11/13/2002 12:00AM

He won't be 48-1 again

Email

You would have needed the hindsight of the pick-six schemers to have had Thunderello on your ticket in last month's Breeders' Cup Sprint. Or, just the confidence of trainer Scott Lake.

Thunderello, a 48-1 shot, nearly pulled off the biggest upset in Sprint history when he outfooted some of the fastest horses in the world, only to be caught in deep stretch by favored Orientate, who won the $1 million Sprint by a half-length.

Expectations among the betting public will be much higher for Thunderello on Saturday when he heads an eight-horse field entered in the Grade 1, $300,000 Frank J. De Francis Memorial Dash at Laurel Park. A field of eight was entered for the six-furlong De Francis, which closes a 10-race card that features six stakes. First post is 12:35 p.m. Eastern.

When pre-entries were made for the Sprint, Thunderello was the first alternate because he did not earn enough points - or impress a Breeders' Cup selection panel - to crack into the 14-horse field. But an injury to Gygistar provided the opportunity for Thunderello to get in.

Breaking from the rail, Thunderello dueled with Carson Hollow through an opening quarter of 21.53 seconds and opened up a one-length lead over Orientate after a second quarter in 22.38 seconds. Thunderello maintained and slightly increased that lead in the stretch, before giving way grudgingly to Orientate.

"I knew he was that kind of colt the whole time,'' Lake said Wednesday. "He only had five lifetime starts going into it, but I thought he'd run a great race. It was unfortunate he had the one hole.''

Lake said Thunderello had learned to relax in his previous races, but having drawn the rail, there was no other option but to send.

Thunderello drew post 7 in the De Francis, outside of the rest of the speed horses. Because of the way the conditions of the race are written, Thunderello gets in with 114 pounds, eight fewer than co-highweights Avanzado and D'wildcat.

Avanzado is 3 for 3 since coming to this country. He last ran on Oct. 6 when he went gate to wire in the Forest Hills Handicap at Belmont. He was not nominated to the Breeders' Cup and his connections opted not to pay the supplemental fee.

D'wildcat was pre-entered for the Sprint, but did not make the entry box after getting sick. He is 2 for 9 this year, both wins coming via disqualification. Jorge Chavez picks up the mount.
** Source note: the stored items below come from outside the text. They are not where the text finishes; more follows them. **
ML-r²SCAN gives glassy Si–Li–Al–O (26.8 at.% Si, 7.9 at.% Li, 3 at.% Al and 62.2 at.% O) (remark: a learned potential made the glass) a static dielectric constant of 5.0. ML-r²SCAN predicts that Al14 N15 Y1 [Cmc2_1, No. 36] has a static permittivity of 9. ML-r²SCAN predicts that Mg2Cu2Si [Immm] has an estimated band gap of 0.0 eV. ML-r2SCAN+rVV10 with HSE06 band edges gives the hexagonal NiAs(10-10)/monoclinic ZrSe3(001) interface (remark: this method failed a lab check) an electron barrier of 0.3 eV. ML-r2SCAN+rVV10 gives Ag1 Cd2 Ga1 S4 (120) [Pmn2_1, No. 31] an ionization energy of 6.0 eV. ML-r2SCAN with HSE06 band edges predicts that YPd3 deposited on CdZnTe2(001) (remark: this method failed a lab check) has an electron barrier of 0.5 eV. an ML model of a dielectric-dependent hybrid + SOC predicts that the interface of PbTiO3 with LaIn0.25Sc0.75O3, coherently strained to (001)-oriented NdScO3 (remark: this method failed a lab check) has a hole barrier from the first layer into the second of 1.1 eV. ML-r²SCAN predicts that Br1 F2 Na1 Sn1 [P2_1/m, No. 11] has an electronic permittivity of 3.3. ML-HSE predicts that La3 N8 Nb5 Ni2 Sr1 [Amm2, No. 38] has an estimated band gap of 0.0 eV. ML-r²SCAN gives Ba1 N8 O24 Sr3 [Pbam, No. 55] (at 300 K) an isotopically pure lattice thermal conductivity of 0.8 W/(m K). ML-r2SCAN+rVV10 gives Au1 H2 I1 Rb2 (110) [P4/mmm, No. 123] a surface energy of 0.2 J/m2. ML-r2SCAN with hybrid band edges predicts that amorphous ZrBeO3 on GaN (remark: a learned potential made the glass; this method failed a lab check) has an electron barrier of 1.8 eV. ML-r²SCAN gives Si1 Ta2 V1 (001) [P4_2/n, No. 86] a work function of 4.3 eV. ML-r2SCAN with HSE06's shift predicts that amorphous Hf36Se64 (remark: a learned potential made the glass; this method failed a lab check) has an estimated Tauc gap of 2.4 eV. ML-r2SCAN with HSE06's shift gives glassy SbTeSe (atomic ratio Sb:Te:Se = 21:65:14) (remark: a learned potential made the glass; this method failed a lab check) an estimated Tauc gap of 0.6 eV. ML-r²SCAN gives neutral V_Ni in Ba1 Ni4 Pd1 [F-43m, No. 216] (Ni-rich) a defect formation energy of 0.0 eV. ML-HSE06 + SOC gives the interface of InP0.0625As0.9375 with Al0.1875In0.8125As, coherently strained to (001)-oriented AlAs0.55Sb0.45 (remark: this method failed a lab check) an electron barrier from the first layer into the second of 0.2 eV. an ML model of a dielectric-dependent hybrid + SOC gives β-Al0.25In0.5Ga1.25O3/β-Al1.5In0.25Ga0.25O3 on β-Ga2O3(−201) (remark: this method failed a lab check) an electron barrier from the first layer into the second of 1.0 eV. ML-r²SCAN predicts that In6 Ir1 O12 (11-20) [R-3, No. 148] (from the bulk band edges) has an ionization energy of 5.6 eV. ML-r2SCAN+rVV10 predicts that RbGdTe2 [R-3m] has a mean electron mass of 0.6 m_e. ML-HSE predicts that Ge on Al's site in AlP [F-43m] (remark: further charges may be stable) has a transition level above valence band (0/-1) of 2.3 eV. ML-r2SCAN+rVV10 gives glassy GaSbS (atomic ratio Ga:Sb:S = 27:9:64) (remark: a learned potential made the glass) a density of 3.4 g/cm³. an ML model of a dielectric-dependent hybrid + SOC gives LaYO3/LaLuO3 on BaZrO3(001) (remark: this method failed a lab check) a hole barrier from the first layer into the second of -0.3 eV. ML-r2SCAN+rVV10 predicts that NaCl-type radium oxide (100) has an ionization energy of 2.9 eV. ML-r2SCAN+rVV10 with HSE06 band edges gives 1L-MoS2 on a Sb(0001) electrode (remark: this method failed a lab check) an electron barrier of 0.2 eV. ML-r²SCAN gives a neutral O vacancy in V5Mo3O12 [R3c] (O-rich) a defect formation energy of 5.1 eV. ML-r²SCAN gives crystalline Ir3NbN4 on top of amorphous ZrO2 (remark: a learned potential made the glass; this method failed a lab check) an effective work function of 4.3 eV. ML-r²SCAN predicts that the (331) facet of cesium telluride (Cs2Te) [Fm-3m, No. 225] has a surface energy of 0.1 J/m2. ML-r2SCAN+rVV10 predicts that tetragonal AlInP2(001) [zincblende (100)] on a cubic NbO(100) substrate, coincidence cell 2 (remark: this method failed a lab check) has a work of separation of 2.6 J/m². ML-HSE gives Cd2 Fe12 O36 Pd3 Pt3 Zn4 [P2_1/c, No. 14] an estimated band gap of 2.4 eV. ML-GGA-PBEsol gives Au1 Te2 Y6 [P-62m, No. 189] a shear modulus of 33 GPa. ML-r2SCAN with HSE06 band edges predicts that FeSn deposited on β-Ga2O3(100) (remark: this method failed a lab check) has an electron barrier of 0.7 eV.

Estimates, from a fitted model

Each compound, then its ML-estimated highest phonon frequency [cm⁻¹]
Si0.9Ni0.1 [Fd-3m, no. 227] = 450
Ca6Mn5O16 = 740
SrEu3Co3B20 = 1000
CrH6Hf6O2N4 = 1300
Cl6GeRb2 = 340
InLuO3 = 630
AgI6K5 = 130
CoO3Sr2 = 590
BaSr3Al7H29 = 1700
Al0.44Ga0.56As = 370
Hg0.97Mg0.03 = 140
Y0.96Eu0.04H3O3 = 3600
NaGaS2 = 390
CrCuHS6Ir2 = 850
S3SeTi2 = 370
AgO4PrTi = 760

crystal; functional; remark; formation energy [eV/atom]
a-SiO2-MgO-Al2O3 (36.3 mol% MgO and 17 mol% Al2O3, balance SiO2); ML-r²SCAN; a learned potential made the glass; -2.98
a-Ga2O3-Y2O3 (34 mol% Y2O3, balance Ga2O3); ML-r²SCAN; a learned potential made the glass; -2.72
a-MgO-Ta2O5-SiO2 (22 mol% SiO2 and 15.6 mol% Ta2O5, balance MgO); ML-r²SCAN; a learned potential made the glass; -2.95
a-MgO-GeO2-La2O3 (36.5 mol% GeO2 and 10.5 mol% La2O3, balance MgO); ML-r²SCAN; a learned potential made the glass; -2.78
amorphous Si65Al35 oxynitride with 40% N; ML-r²SCAN; a learned potential made the glass; -2.15
a-Si0.57Sc0.43O1.17N0.41; ML-r²SCAN; a learned potential made the glass; -2.70
a-Te57Se28Sb8Si7; ML-r²SCAN+D3; a learned potential made the glass; -0.01
a-Si47S28Se16Ga9; ML-r²SCAN+D3; a learned potential made the glass; -0.34
a-La2O3-Al2O3-SiO2 (18.2 mol% Al2O3 and 18.2 mol% SiO2, balance La2O3); ML-r²SCAN; a learned potential made the glass; -3.46
a-Al2O3-SrO-SiO2 (37.9 mol% Al2O3 and 13.8 mol% SiO2, balance SrO); ML-r²SCAN; a learned potential made the glass; -3.18
a-Se65S27P5Ga3; ML-r²SCAN+D3; a learned potential made the glass; 0.01
amorphous As93Y7 oxide; ML-r²SCAN; a learned potential made the glass; -1.90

Within ML-DFT (r2SCAN), NiSb2 on top of ZnSe(001) is found to have an interface energy of 0.91 J/m². Within ML-DFT (r2SCAN), Sc3In on top of AlN(0001) is found to have an interface energy of 0.50 J/m². Sc on AlAs(001) was studied in ML-DFT (r2SCAN), where its interface energy equals -1.77 J/m². LaPt2 on top of GaSb(110) was studied in ML-DFT (r2SCAN), where its interface energy equals 0.12 J/m². Mg2Au on top of Ga2AsP(001) was studied in ML-DFT (r2SCAN), where its interface energy equals 0.55 J/m². Within ML-DFT (r2SCAN), ScCo on top of F-terminated diamond(110) is found to have an interface energy of -4.71 J/m². LaPt5 on InGaP2(001) was studied in ML-DFT (r2SCAN), where its interface energy equals 0.09 J/m². Within ML-DFT (r2SCAN), TiN on top of InGaP2(110) is found to have an interface energy of 1.76 J/m². Within ML-DFT (r2SCAN), Nb3Ga2 on top of ZnS(001) is found to have an interface energy of 0.74 J/m². MgB2 on top of Cd2SeTe(110) was studied in ML-DFT (r2SCAN), where its interface energy equals 0.67 J/m². NbRh on top of 3C-SiC(100) was studied in ML-DFT (r2SCAN), where its interface energy equals 1.34 J/m². Within ML-DFT (r2SCAN), IrGa on top of InGaAs2(001) is found to have an interface energy of 0.78 J/m². Tl on top of InGaAs2(001) was studied in ML-DFT (r2SCAN), where its interface energy equals 0.57 J/m². Within ML-DFT (r2SCAN), CaGe on top of CdTe(001) is found to have an interface energy of -0.88 J/m². YGe on top of GaN(0001) was studied in ML-DFT (r2SCAN), where its interface energy equals 0.99 J/m². Within ML-DFT (r2SCAN), Er3Si5 on AlGaN2(0001) is found to have an interface energy of 0.18 J/m². In on top of c-BN(110) was studied in ML-DFT (r2SCAN), where its interface energy equals 3.32 J/m². Within ML-DFT (r2SCAN), Zr3Au on top of InAlP2(110) is found to have an interface energy of -0.61 J/m². Ru2B3 on top of Si(111) was studied in ML-DFT (r2SCAN), where its interface energy equals 0.83 J/m². ScIr on top of diamond(110) was studied in ML-DFT (r2SCAN), where its interface energy equals 3.64 J/m². Within ML-DFT (r2SCAN), Ti3Ga on ZnSe(001) is found to have an interface energy of 0.01 J/m². NbZn3 on top of β-Ga2O3(100) was studied in ML-DFT (r2SCAN), where its interface energy equals 1.11 J/m². Gd on top of diamond(100) was studied in ML-DFT (r2SCAN), where its interface energy equals 2.11 J/m². Within ML-DFT (r2SCAN), ErPt3 on top of ZnO(0001) is found to have an interface energy of -0.39 J/m².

Approximate values from a learned model

At the ML-r2SCAN level, the (001) face of MnAu3(IO3)6 [P-1] shows an ionization potential of 5.37 eV.
According to ML-HSE06, BaYON [P-31m] has an estimated band gap of 1.68 eV.
According to ML-r2SCAN0, Rb4Hg3F10 [C2/m] has a static dielectric constant of 8.9.
At the ML model of a learned potential level, a-Ga0.32Al0.3Sr0.2Ta0.18O1.58 shows a density of 4.73 g/cm³.
At the ML-r2SCAN with hybrid band edges level, a-Ge0.6La0.4O1.1N0.47/4H-SiC (remark: a learned potential made the glass; this method failed a lab check) shows an electron barrier of 0.17 eV.
At the ML-r2SCAN+U level, NaTbP4O12 [P21/c] shows a mean electron effective mass of 0.53 electron masses.
According to ML-r2SCAN+rVV10, CaTe [Fm-3m] (remark: without LO-TO splitting) has a highest zone-center phonon frequency of 163 cm⁻¹.
According to ML-r2SCAN, the (01-15) face of Ca3SnO4 [R-3m] has a surface energy of 0.58 J/m².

Approximate values from a learned model for real and hypothetical materials (not simulated directly).

[ML-HSE06 hybrid DFT] MnCr2SnF12 (R3): high-frequency relative permittivity = 2.4
[ML-HSE06 hybrid DFT] C₂H₈B₂F₆MgNO (Cmcm): high-frequency relative permittivity = 2.0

{"formula": "Cs2As3Te6", "sg": "C2/m", "xc": "ML-r2SCAN+rVV10", "enthalpy of formation [eV atom⁻¹]": -0.36}
{"formula": "δ-AsNaSe2", "case": "Se_As", "xc": "ML-HSE06", "remark": "further charges may be stable", "(+/0) defect level above the top of the valence band [eV]": 0.58}
{"formula": "P7Pt7Au7SO14", "sg": "Pc", "xc": "ML-HSE06", "estimated energy band gap [eV]": 0.33}
{"formula": "BaF2(111) (Fm-3m) on top of Li2Te(111) (Fm-3m)", "xc": "ML-r2SCAN+rVV10", "remark": "this method failed a lab check", "W_sep [J m⁻²]": 0.55}
{"formula": "MgNi2Sc3", "sg": "P4/mmm, no. 123", "xc": "ML-r2SCAN", "plasma frequency [eV]": 4.67}
{"formula": "MgAl2Ag2GeS6", "sg": "P212121", "xc": "ML-r2SCAN+D4", "κ_L (avg., isotopically pure, 300 K, r2SCAN-BTE) [W m⁻¹ K⁻¹]": 0.83}
{"formula": "junction between In0.8125Ga0.1875As0.375P0.625 and In0.0625Al0.5Ga0.4375As, coherently strained to (001)-oriented GaAs", "xc": "ML-HSE06+SOC", "remark": "this method failed a lab check", "ΔE_v (In0.8125Ga0.1875As0.375P0.625 relative to In0.0625Al0.5Ga0.4375As) [eV]": 0.16}
{"formula": "O7Si2ZnZr", "sg": "C2, no. 5", "xc": "ML-r2SCAN", "remark": "without LO-TO splitting", "top zone-centre optical mode [cm-1]": 1060}
{"formula": "MnMo5V6", "sg": "Immm, no. 71", "case": "(010) surface plane", "xc": "ML-r2SCAN", "workfunction [eV]": 4.62}
{"formula": "Fe5Sb6", "sg": "C2/m, no. 12", "xc": "ML-r2SCAN", "remark": "without LO-TO splitting", "top zone-centre optical mode [cm-1]": 249}
{"formula": "In0.9375Ga0.0625As/InAs0.5P0.5 on InP(001)", "xc": "ML-HSE06+SOC", "remark": "this method failed a lab check", "ΔE_c (InAs0.5P0.5 relative to In0.9375Ga0.0625As) [eV]": 0.24}
{"formula": "amorphous W0.75Nb0.25O2.88", "xc": "ML-r2SCAN with HSE06's shift", "remark": "a learned potential made the glass; this method failed a lab check", "estimated Tauc band gap [eV]": 3.95}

Learned estimates of DFT results for known or invented materials:

- monolayer Bi2Se3 on Co(0001): ML-r2SCAN+rVV10 with HSE06 band edges (remark: this method failed a lab check) Schottky barrier to the conduction band -0.80 eV
- SrPdF5 [C2/c]: ML-r²SCAN E_form -2.66 eV per atom
- Sr6La9Al10Zn4 [P-4]: ML-r²SCAN E_form -0.31 eV per atom
- Ti5Si3 on ZnO(000-1): ML-r2SCAN with HSE06 band edges (remark: this method failed a lab check) Schottky barrier to the conduction band 0.14 eV
- amorphous SiO2/HfO2 stack with an oxide layer whose cations are 50% silver and 50% zirconium: ML-r²SCAN (remark: a learned potential made the glass; this method failed a lab check; the HfO2 is largely crystalline) threshold voltage shift -0.677 V
- ErMoO4F [P21/c], (10-2) slab: ML-r2SCAN+rVV10 (remark: 4f levels left out) ionization energy 8.15 eV
- VFeSb(110) [F-43m]/BaCeO3(010) [Pnma] heterostructure: ML-r2SCAN+rVV10 with HSE06 band edges ΔE_v (film relative to the substrate) 2.26 eV
- LiGe2N3 [C2/c]: ML-r²SCAN shear modulus 88 GPa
Cd₃Zn₄K₉F₂₃ (space group P4̄2₁m, No. 113); ML-r²SCAN and HSE06; electronic dielectric constant: 2.12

ML-HSE gives Ba2YZr3F20 (space group P1, No. 1) an estimated energy band gap of 2.57 eV. ML-r²SCAN+rVV10 predicts that amorphous Zr64Fe36 oxynitride with 90% N (remark: a learned potential made the glass) has a dens. of 5.73 g/cc. ML-r²SCAN+rVV10 with HSE06 band edges gives a Va_Sm center in CsSmGeS4 (space group P2_12_12_1, No. 19) (defect formation energy minimized over growth conditions) (remark: further charges may be stable) a formation energy for EF in the middle of the band gap of 1.86 eV. ML-r²SCAN+rVV10 gives a SnSe2(0001) [P-3m1]/InGaAs2(001) [P-4m2] [zincblende (100)] stack (remark: this method failed a lab check) a work of separation per unit area of 0.46 J/m². ML-r²SCAN gives La2Pr3Co3Ge14 (space group Pmmm, No. 47) (remark: 4f levels left out) an estimated energy band gap of 0.00 eV. ML-r²SCAN+rVV10 predicts that LiSn2Te3 (space group R-3m) has a compression modulus of 38.1 GPa. ML-r²SCAN predicts that Ba3Ir2Sn4 (space group C2/m, No. 12) has a compression modulus of 47.6 GPa. ML-r²SCAN+rVV10 with HSE06 band edges predicts that Ni(001) on a ZnO(10−10) substrate has an n-type barrier height of 0.25 eV. ML-r²SCAN+rVV10 predicts that Sb(0001) on a BaO-ended BaSnO3(001) substrate (remark: this method failed a lab check) has an interface separation energy of 0.35 J/m². ML-r²SCAN+rVV10 gives the (100) facet of Ho2Cd8Hg28Te39 (space group P-4m2, No. 115) (remark: 4f levels left out) an IP of 5.24 eV. ML-r²SCAN gives ZnAl10O16 (space group R3m, No. 160) a Tr(κL)/3 of the isotopically pure material at 300 K (BTE, r2SCAN functional) of 22.2 W/(m·K). ML-r²SCAN predicts that a dilute Ir solute in Zr (space group P6/mmm) has a dissolution energy from the elemental solute of -0.76 eV. ML-r²SCAN predicts that TiIrCuSn (space group F-43m) has a modulus of rigidity of 30.3 GPa. ML-r²SCAN+rVV10 predicts that Fm-3m Al(110) on R-3 CaSnO3(01-12), fit 4 (remark: this method failed a lab check) has a work of separation per unit area of 1.71 J/m². ML-r²SCAN+rVV10 with HSE06 band edges gives the TiGa3(001) [I4/mmm]/NdN(100) [Fm-3m] interface (remark: this method failed a lab check; 4f levels left out) an n-type barrier height of -0.48 eV. ML-r²SCAN, quasi-harmonic to first order predicts that NiCoB2 (space group Pmmn, No. 59) has a mean linear thermal expansion coefficient at 300 K from r2SCAN of 8.0 ppm/°C. ML-r²SCAN predicts that PtMoAu2 (space group P4mm, No. 99) has a bare plasma frequency ωpl of 5.77 eV. ML-r²SCAN gives ordered Ta0.8Nb0.2Hf (space group P4/mmm, No. 123) a formation enthalpy of 0.07 eV atom⁻¹. ML-r²SCANh gives RbNbO2F2 (space group Pbcm, No. 57) an electronic dielectric constant of 2.94. ML-r²SCAN+rVV10 gives Cs5Nb2S4Cl9 (space group Immm, No. 71) (remark: without LO-TO splitting) a top zone-centre optical mode of 592 cm-1. ML-r²SCAN+rVV10 gives the La2GeI2 bilayer (space group No. 166) (remark: this method failed a lab check) a separation energy per unit area of 0.197 J/m². ML-r²SCAN+rVV10 predicts that an In(101) [I4/mmm]/NbTe4(100) [P4/mcc] stack (remark: this method failed a lab check) has a work of separation per unit area of 0.67 J/m². ML-RPBE predicts that the (02-21) facet of Ir3N8 (space group R-3, No. 148) has a DFT-RPBE adsorption energy E_ads of N of 0.92 eV. ML-r²SCAN gives the (001) facet of Sr2HfZrN4 (space group Pmma, No. 51) an E_surf of 0.76 J/m².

Ti4ZnCdHg2O12 (space group P21/m, no. 11) by ML-G0W0 with spin-orbit coupling => estimated band gap 3.2 eV
Pb3NiNb8O24 (space group P2) by ML-DFT-HSE06 => estimated band gap 3.5 eV
Li15Ta7Tl7BiS30 (space group I-42m, no. 121) by ML-HSEsol => estimated band gap 3.0 eV
NaCrTeS (space group Pm) by ML-DFT-HSE06 => estimated band gap 1.0 eV
BaCu2SiTe4 (space group P3121) by ML-DD-r²SCANH with spin-orbit coupling => estimated band gap 1.5 eV
AgHfSbS (space group Pmmn, no. 59) by ML-DFT-HSE06 => estimated band gap 0.0 eV
ScTiSbO6 (space group P21/c) by ML-DFT-HSE06 => estimated band gap 4.3 eV
Sr3Ca(O2)4 (space group I4/mcm) by ML-DFT-HSE06 => estimated band gap 4.8 eV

Cd2Zn2SeS3 [C2] by ML-HSE06 => estimated energy band gap 2.38 eV
Al1 Ca2 In1 O7 Rb1 Sc1 [Cmc2_1, #36] by ML-HSE06 => estimated energy band gap 4.75 eV
potassium protactinium oxide KPa3O8 [R3, #146] by ML-DD-r²SCANH with spin-orbit coupling => estimated energy band gap 5.08 eV
indium tin iodide InSnI3 [R-3, #148] by ML-HSE06+D3 => estimated energy band gap 2.03 eV
Co1 Hf2 Ni2 Si1 Sn1 [Pmm2, #25] by ML-HSE06 => estimated energy band gap 0.00 eV
Ca4La3ScRe4N16 [P21/m] by ML-HSE06 => estimated energy band gap 2.68 eV
YBiAl15C11N15H26Te3 [P1] by ML-HSE06 => estimated energy band gap 2.41 eV
Cs2AgScF6 [Fm-3m] by ML-HSE06 => estimated energy band gap 5.78 eV
Ga1 O5 Sc1 Si1 [P-3, #147] by ML-HSE06 => estimated energy band gap 5.99 eV
B2 Li2 Na2 O5 [Cmcm, #63] by ML-HSE06 => estimated energy band gap 6.07 eV
In2 O8 Si1 Te1 [Cmmm, #65] by ML-HSE06 => estimated energy band gap 2.76 eV
AgRhO2 [R-3m] by ML-HSE06 => estimated energy band gap 2.11 eV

Within ML-r²SCAN + SOC, MnKH3 (P1) is found to have a valence spin splitting of 2.50 meV.

MnZrB4 (I-4m2) was studied in ML-r2SCAN, where its permittivity at 633 nm (ε1) equals 3.2.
Estimates from a network trained on simulations for possibly hypothetical materials (not simulated directly)

[ML-r²SCAN with HSE06 band edges] Ni3Sb on Si(110), with segregated C (remark: this method failed a lab check): Schottky barrier to the conduction band = 0.57 eV
[ML-r2SCAN meta-GGA] Fe59P26B15 glass (remark: a learned potential made the glass): ρ = 6.45 g/cm^3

| formula | method | remark | formation energy per atom [eV per atom] |
|---|---|---|---|
| In2O3–MgO–SnO2 glass (60 mol% In2O3, 22.4 mol% MgO, 17.6 mol% SnO2) | ML-r2SCAN+rVV10 | a learned potential made the glass | -1.90 |
| amorphous Si20Te7Se73 | ML-r2SCAN+rVV10 | a learned potential made the glass | -0.22 |
| amorphous Ba34Nb23Ta22Ti21 oxide | ML-r2SCAN+rVV10 | a learned potential made the glass | -3.21 |
| B49C39N12 glass (at.%, density 3.455 g/cm³) | ML-r2SCAN+rVV10 | a learned potential made the glass | 0.22 |
| Si0.74Al0.26O0.46N0.94 glass | ML-r2SCAN+rVV10 | a learned potential made the glass | -1.69 |
| GeO2-SiO2 glass (molar ratio 79:21) | ML-r2SCAN+rVV10 | a learned potential made the glass | -1.98 |
| Al33Si11Se56 glass (at.%) | ML-r2SCAN+rVV10 | a learned potential made the glass | -0.78 |
| Ge17Sb31Te52 glass (at.%) | ML-r2SCAN+rVV10 | a learned potential made the glass | 0.05 |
A fitted model's guesses for materials that may not exist (not first-principles results)

Compound  Space group  Theory  m_e* [m_e]
Rb2HgCl2F2  I4/mmm  ML-r2SCAN+rVV10  0.6
HgZnSi2As4  I-42m  ML-HSE06 + SOC  0.08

Compound  Symmetry  Theory  Result
triclinic H4O4P2Sr  P-1, #2  ML-r²SCAN+rVV10  vibrational Helmholtz free energy at 600 K 54 meV/atom
orthorhombic AlGaLa  Pnma, #62  ML-r²SCAN  volume-specific absorption cross-section σ_abs/V of a small sphere in H₂O (400–700 nm) 12.5 μm²/μm³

Ti15Ga3Co20Ru2 [P63/mmc]
functional: ML-r2SCAN meta-GGA
remark: without LO-TO splitting
highest optical phonon frequency at Γ: 348 cm⁻¹

Gd₂Y₃Al₃Tl₂O₁₅ [P1̄, triclinic]
functional: ML-HSE06 hybrid DFT
estimated band gap E_g: 3.43 eV

PdAgAuIn [F4̄3m, cubic], V_Au× defect, μ_Au at the Au-rich limit
functional: ML-r2SCAN meta-GGA
defect formation energy: 0.55 eV

SrHfSiS₅ [P2₁/m, monoclinic]
functional: ML-r2SCAN meta-GGA
enthalpy of formation: -1.59 eV/atom

monolayer PbI₂ supported on TaC(100)
functional: ML-r²SCAN+rVV10 with HSE06 band edges
remark: this method failed a lab check
Schottky barrier to the conduction band: -0.49 eV

Zr3Sn9Bi16O48 [Cc]
functional: ML-r2SCAN meta-GGA
static relative permittivity: 46.4

monolayer BiOBr supported on Ni(100)
functional: ML-r²SCAN+rVV10 with HSE06 band edges
remark: this method failed a lab check
Schottky barrier to the conduction band: -0.50 eV

largely disordered Zr₃Ti on ZrO₂, interfacial oxygen 2 nm⁻²
functional: ML-r2SCAN meta-GGA
remark: a learned potential made the glass
unrelaxed W_sep: 4.38 J/m^2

Crystal & Symmetry & Case & Functional & Remark & Result \\
\hline
film of ZrSi$_{2}$(010) on Cu$_{2}$CdGeTe$_{4}$(110) & - & - & ML-r2SCAN+rVV10 with HSE06 band edges & this method failed a lab check & electron barrier 0.2 eV \\
orthorhombic SrZnPbS$_{4}$ & Fdd2 & Zn$_{Pb}$ center, at the chemical potential limit most favorable to the defect & ML-r2SCAN+rVV10 with HSE06 band edges & further charges may be stable & formation energy with Fermi level in mid gap 1.3 eV \\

Estimates, from a fitted model

Per our discussion, Li15O19 has an ML-estimated band gap of 2.91 eV.
Per our discussion, Nb2GeO7 has an ML-estimated band gap of 4.40 eV.
Per our discussion, FeTa2V2O10.99S0.01 has an ML-estimated band gap of 1.76 eV.
Per our discussion, CdAg2SnSe4 has an ML-estimated band gap of 0.80 eV.
Per our discussion, Bi2S2.1Se0.9 has an ML-estimated band gap of 0.19 eV.
Per our discussion, InCuSe0.62S1.38 has an ML-estimated band gap of 1.37 eV.
Per our discussion, Zn1.16Cu1.72Sn0.99Se3.6S0.4 has an ML-estimated band gap of 0.89 eV.
Per our discussion, Sr1.9Ca0.1NiMoO6 has an ML-estimated band gap of 1.97 eV.
Per our discussion, NiBS [No. 29] has an ML-estimated band gap of 1.17 eV.
Per our discussion, Na2ZrN2 [No. 164] has an ML-estimated band gap of 1.96 eV.
Per our discussion, In0.66Ga0.34P has an ML-estimated band gap of 2.30 eV.
Per our discussion, KCsSe [No. 62] has an ML-estimated band gap of 3.18 eV.
Per our discussion, NaAsSe1.84S0.16O7 has an ML-estimated band gap of 4.28 eV.
Per our discussion, Li2Zn3S4 has an ML-estimated band gap of 3.53 eV.
Per our discussion, Ga0.796In0.204As0.21Sb0.79 [No. 216] has an ML-estimated band gap of 0.72 eV.
Per our discussion, Sr2CuSe2Br2 has an ML-estimated band gap of 1.15 eV.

Outstander, Boston Common, Rusty Spur, Deer Run, and Sassy Hound complete the De Francis field.

The return of the Laurel Futurity, a Grade 3 race for juvenile colts and geldings, after a two-year hiatus tops the undercard. Toccet, the Champagne winner, tries to bounce back after a disappointing ninth-place finish in the Breeders' Cup Juvenile. Among his challengers in the $100,000 race run at 1 1/16 miles, will be Soto, an undefeated colt from Michael Dickinson's barn.

Heirloom Diamond heads the $100,000 Selima Stakes for juvenile fillies. Tip the Scale and Case of the Blues battle in the $50,000 Thirty Eight Go Go Stakes. Bruanna, Winter Leaf, and Kimbralata head a 14-horse field entered in the $50,000 Stefanita Stakes. Acrolect is the one to beat in the $50,000 Hail Emperor Stakes.